On the one hand, it is young people who have found ‘OK Boomer’ to be an all-encompassing answer to the antiquated and privileged views of an arrogant older generation.
On the other hand, the increasing use of dismissive phrases like these that quickly brushes aside the values and opinions of an entire generation of people cannot be good.
The origins of ‘OK Boomer’ are difficult because the term is loaded with plenty of emotions such as frustration, anger, helplessness, and envy.
Boomer, or baby boomers. Baby boomers are individuals born after the Second World War (1946-1964).
Generation Y, also known as Millennials: Generation Y (Gen Y) or Millennials, refers to the generation that was born between the early 1980s and the late 1990s (1983-1999).
25-year-old New Zealand MP Chlöe Swarbrick used the term OK Boomer during a parliamentary session on November 5, 2019, after being repeatedly interrupted by an older colleague during her speech on climate protection.
‘OK Boomer’ is used as a dismissive response to comments and teachings from an older generation. The meaning is roughly the same as: “You have no idea what’s going on anymore.”
It was originally seen as an answer to politicians, specifically old white men, who condescended to Millennials. So ‘OK Boomer’ is essentially a reaction from the younger generation. Over time, it has been used both humourously and with derision by young people to indicate that the older generation is no longer relevant.
The various socio-political reasons behind ‘OK Boomer’ can lead to long and detailed philosophical discussions. It is a discussion as old as ancient Greece.
The fact that stereotypes and generalizations do not apply to everyone is obvious.
‘OK Boomer’ has quickly become a term to ridicule older people who are considered stupid and irrelevant because of their age.
Like any generalization, this is short-sighted. ‘OK Boomer’ is potentially giving age discrimination and ageism a cool term without thinking through the consequences.
Not everyone who says ‘OK Boomer’ uses it to discriminate. In many cases, ‘OK Boomer’ expresses a justified criticism against condescending remarks. But, if you consider that we live in a society where Greta Thunberg, a 16-year-old girl climate change activist, can become the focus of irrational worldwide hate, particularly from older generations, then you can understand the Millennial reaction.
But those who use ‘OK Boomer’ to dismiss the opinions of older people are practicing age discrimination - and this, like any form of discrimination such as racism, sexism, and homophobia, should be strongly rejected.
We would like to propose something completely different and start a discussion about intergenerationality.
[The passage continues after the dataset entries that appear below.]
Calculated results with some random noise added

compound; symmetry; system; method; remark; result
hafnon, HfSiO4; -; 1NN complex of an interstitial H atom with P substituting for Si; approximate HSE06; -; binding energy (positive if they attract) (P_Si(+1) + H_i(-1) → P_Si–H_i(0)) 0.5 eV
Hf0.5Zr0.5O2 in hafnia's polar orthorhombic form, with Hf and Zr in alternate (001) planes; -; substitutional N on the O sublattice next to Ta on the Hf site; approximate HSE06; -; binding energy (positive if they attract) (N_O(+3) + Ta_Hf(+1) → N_O–Ta_Hf(+4)) -0.05 eV
corundum (Al2O3); -; C_O-C_O complex; approximate HSE06; "C_O–C_O(+8) may not be converged; the host may rearrange around C_O–C_O(+8); C_O(+4) may not be converged; a level of C_O–C_O may be missing"; reaction energy gain for C_O(+4) + C_O(+4) → C_O–C_O(+8) -2.4 eV
monoclinic HfO2; P21/c; 1NN complex of Mg on the Hf sublattice with substitutional Zr on the Hf site; approximate HSE06; "the host may rearrange around Mg_Hf–Zr_Hf(+1); a lower state of Mg_Hf–Zr_Hf(+1) may be missing; the host may rearrange around Mg_Hf(+1)"; energy gain upon Mg_Hf(+1) + Zr_Hf(0) → Mg_Hf–Zr_Hf(+1) 0.14 eV
diamond cubic Si; Fd-3m; Sn substituting for Si beside Al in place of one Si atom; approximate HSE06; -; binding energy (positive if they attract) (Al_Si(-1) + Sn_Si(0) → Al_Si–Sn_Si(-1)) 0.04 eV
3C-SiC; -; complex of an Al_Si substitution and a B_Si substitution; approximate HSE06; -; binding energy of the -2 complex -0.64 eV
zinc-blende GaAs; -; B on the Ga sublattice as a nearest neighbour of a vacancy on the As sublattice; approximate HSE06; "the host may rearrange around B_Ga–v_As(-1); B_Ga–v_As can rearrange into a lower defect; v_As can rearrange into a lower defect"; binding energy of the -1 complex -0.39 eV
monoclinic ZrO2; -; substitutional Y on the Zr site directly beside Y at a site normally held by Zr; approximate HSE06; "the host may rearrange around Y_Zr–Y_Zr(+2); the host may rearrange around Y_Zr(+1)"; pair binding energy for a Fermi level at the host's own trapped hole's level 1.35 eV
InGaZnO4; P2/m; complex of substitutional F on the O sublattice and N in place of one O atom, an ordered alloy; approximate HSE06; the host may rearrange around N_O(+2); binding energy (positive if they attract) (F_O(+1) + N_O(+2) → F_O–N_O(+3)) -0.73 eV
β-Si3N4; -; C_N-V_N pair; approximate HSE06; -; binding energy of the +2 complex 0.31 eV
anatase TiO2; -; first-neighbour pair formed by N on the O sublattice and one N atom in place of a host O atom; approximate HSE06; a level of N_O–N_O may be missing; defect-pair binding energy for N_O(-1) + N_O(+5) → N_O–N_O(+4) 4.2 eV
zinc-blende SiGe; -; C_Si-V_Si pair, an ordered alloy; approximate HSE06; "C_Si–v_Si can rearrange into a lower defect; C_Si(0) can rearrange into a lower defect"; fixed-charge binding energy (q = +1) -0.42 eV
rutile SnO2; -; complex of a vacant O site and a H_i interstitial; approximate HSE06; -; Fermi-level-dependent binding energy at the valence band's top -1 eV
fluorite CaF2; -; Y substituting for Ca adjacent to the Na_Ca substitutional defect; approximate HSE06; -; binding energy (positive if they attract) (Na_Ca(-1) + Y_Ca(+1) → Na_Ca–Y_Ca(0)) 0.76 eV
bixbyite Y2O3; -; Ca on Y's site next to Ge on Y's site; approximate HSE06; -; defect-pair binding energy for Ca_Y(-1) + Ge_Y(-1) → Ca_Y–Ge_Y(-2) -0.51 eV
wurtzite AlN; -; substitutional Hf on the Al site as a nearest neighbour of the V_Al defect; approximate HSE06; v_Al can rearrange into a lower defect; binding energy (positive if they attract) (Fermi level at the valence band's top) -0.7 eV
Estimated by a model fitted to DFT

Formula	Space group	Case	Method	Result
zinc blende SiGe	-	K interstitial adjacent to a Ga atom occupying a Si lattice site (K(i)–Ga(Si)), ordered alloy	ML-predicted HSE06 hybrid DFT	pairing energy (Ga(Si) (q = -1) + K(i) (q = +1) ⇌ (Ga(Si)–K(i)) (q = 0), positive means attraction) 0.45 eV
C	Fd-3m	C vacancy adjacent to a substitutional B impurity (VC–BC)	ML-predicted HSE06 hybrid DFT	pairing energy (B(C) (q = -1) + Va(C) (q = -2) ⇌ (B(C)–Va(C)) (q = -3), positive means attraction) 1.3 eV
cubic In2O3	-	Re atom occupying an In lattice site adjacent to a B atom occupying an In lattice site (ReIn–BIn)	ML-predicted HSE06 hybrid DFT	pairing energy (B(In) (q = 0) + Re(In) (q = +2) ⇌ (B(In)–Re(In)) (q = +2), positive means attraction) 0.53 eV
indium gallium zinc oxide InGaZnO4	P2/m	W atom occupying a Zn lattice site adjacent to a Nb atom occupying a Ga lattice site (WZn–NbGa), ordered alloy	ML-HSE06 hybrid DFT	pairing energy (Nb(Ga) (q = +2) + W(Zn) (q = +2) ⇌ (Nb(Ga)–W(Zn)) (q = +4), positive means attraction) -1.02 eV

Society benefits from intergenerational exchanges. That’s a fact. Generations can learn from each other by abolishing labels. The millennials of today will one day be replaced by a new generation and labelled as irrelevant.
WisR stands for the appreciation of all generations and that is what we are committed to. Demographic change is already underway - we are all getting older, living longer, and we still have a long way to go.
Baby boomers are the foundation of today’s society and many are starting their own business at the age of 50 or even 60.
What should this new generation be called? We already know: OK Bloomer!